If the “TEA” in “TEA Party” really stands for “Taxed Enough Already,” then it is hard not to sympathize. Perhaps that means that we should do some math. The good news, however, is that it has already done for us. According to Michael Tomasky’s latest piece for The New York Review, the Center on Budget and Policy Priorities (CBPP, also known as the “Center on Budget”) has done just that. To be fair, Tomasky makes it clear that this is a “liberal policy analysis group;” but, let’s keep our eyes on the prize. We are talking about money, not ideology.
Here are the numbers that matter:
In 2008, the “Center on Budget,” as Washingtonians call it, released a report finding that keeping George W. Bush’s tax cuts intact through 2018 would cost $4.4 trillion.
Remember that the primary beneficiaries of this tax cut are those in the highest tax bracket whose rate was lowered. That bracket is so high that most of us cannot see it, but the rich are very good about spending their money on propaganda to convince us that we benefit from those tax cuts more than they do.

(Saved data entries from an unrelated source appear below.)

DFT results

Y3Ru2Ni (P4/mmm), (101) surface, 9.6 Å film / r²SCAN / work function φ 3.15 eV
TaNi2Al (Fm-3m), (110) surface, 12.6 Å film / DFT-LDA / work function φ 4.65 eV
CsMo₃Te₃, slab cut parallel to the (101̄0) plane, about 9 Å thick, with Na for the outermost Cs / GGA-PBEsol (remark: doubtful) / work function φ 3.80 eV
Pd₃In₂As(100) surface (Cmc2₁, orthorhombic), 17.4 Å film / BEEF-vdW (remark: doubtful: the cells may differ in a second way, such as a distortion that only some of them made, so their differences needn't come from the stated change) / work function φ 4.31 eV
SrCuMnTe₃(010) surface (P2₁/m, monoclinic), 8.3 Å film / r²SCAN+rVV10 / work function φ 4.59 eV
CaF2-type nickel disilicide(311) surface, 9.8 Å film / r²SCAN / work function φ 5.06 eV; vs measured: NiSi2 (Fm-3m): work function 5.03 eV
FeIr5In4 (P4/mmm), (110) surface, 8.5 Å film / r²SCAN / work function φ 4.71 eV
LaRhNiAl₂(100) surface (P4/nmm, tetragonal), 4.3 Å film / HSEsol / work function φ 2.62 eV
Zr₃RuRh₂(101̄0) surface (P3̄m1, trigonal), 11.9 Å film / rMS-RPBEl / work function φ 3.48 eV
SrYZn₂Ga₂(112̄0) surface (P3̄m1, trigonal), 8.9 Å film / r²SCAN / work function φ 3.57 eV
Mg5Au4Ge (P4/mmm), (101) surface, 9.5 Å film / r²SCAN+SOC / work function φ 3.81 eV
CaZr₄Zn₅(110) surface (P4/mmm, tetragonal), 7.1 Å film / r²SCAN+SOC / work function φ 3.89 eV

There is so much hogwash in that claim that we should consider a radical reversal of the policy. If we really wanted to take a bold step towards getting out of our government’s budget crisis, we could undo Bush’s move, return the tax rate to 39.6% for those whose adjustable gross income exceeds $200,000 (say), and eliminate the income tax entirely for the rest of the population, since the revenue they would provide would now be down there in the noise. The sooner the rank-and-file of the TEA Party realize that their own taxes could be eliminated by this solution, the more likely that they will throw their energies behind getting the rich to finally pay back for all the fiscal damage they have caused over the last decade. After all, wouldn’t their bonuses cover the tax hits they are likely to get?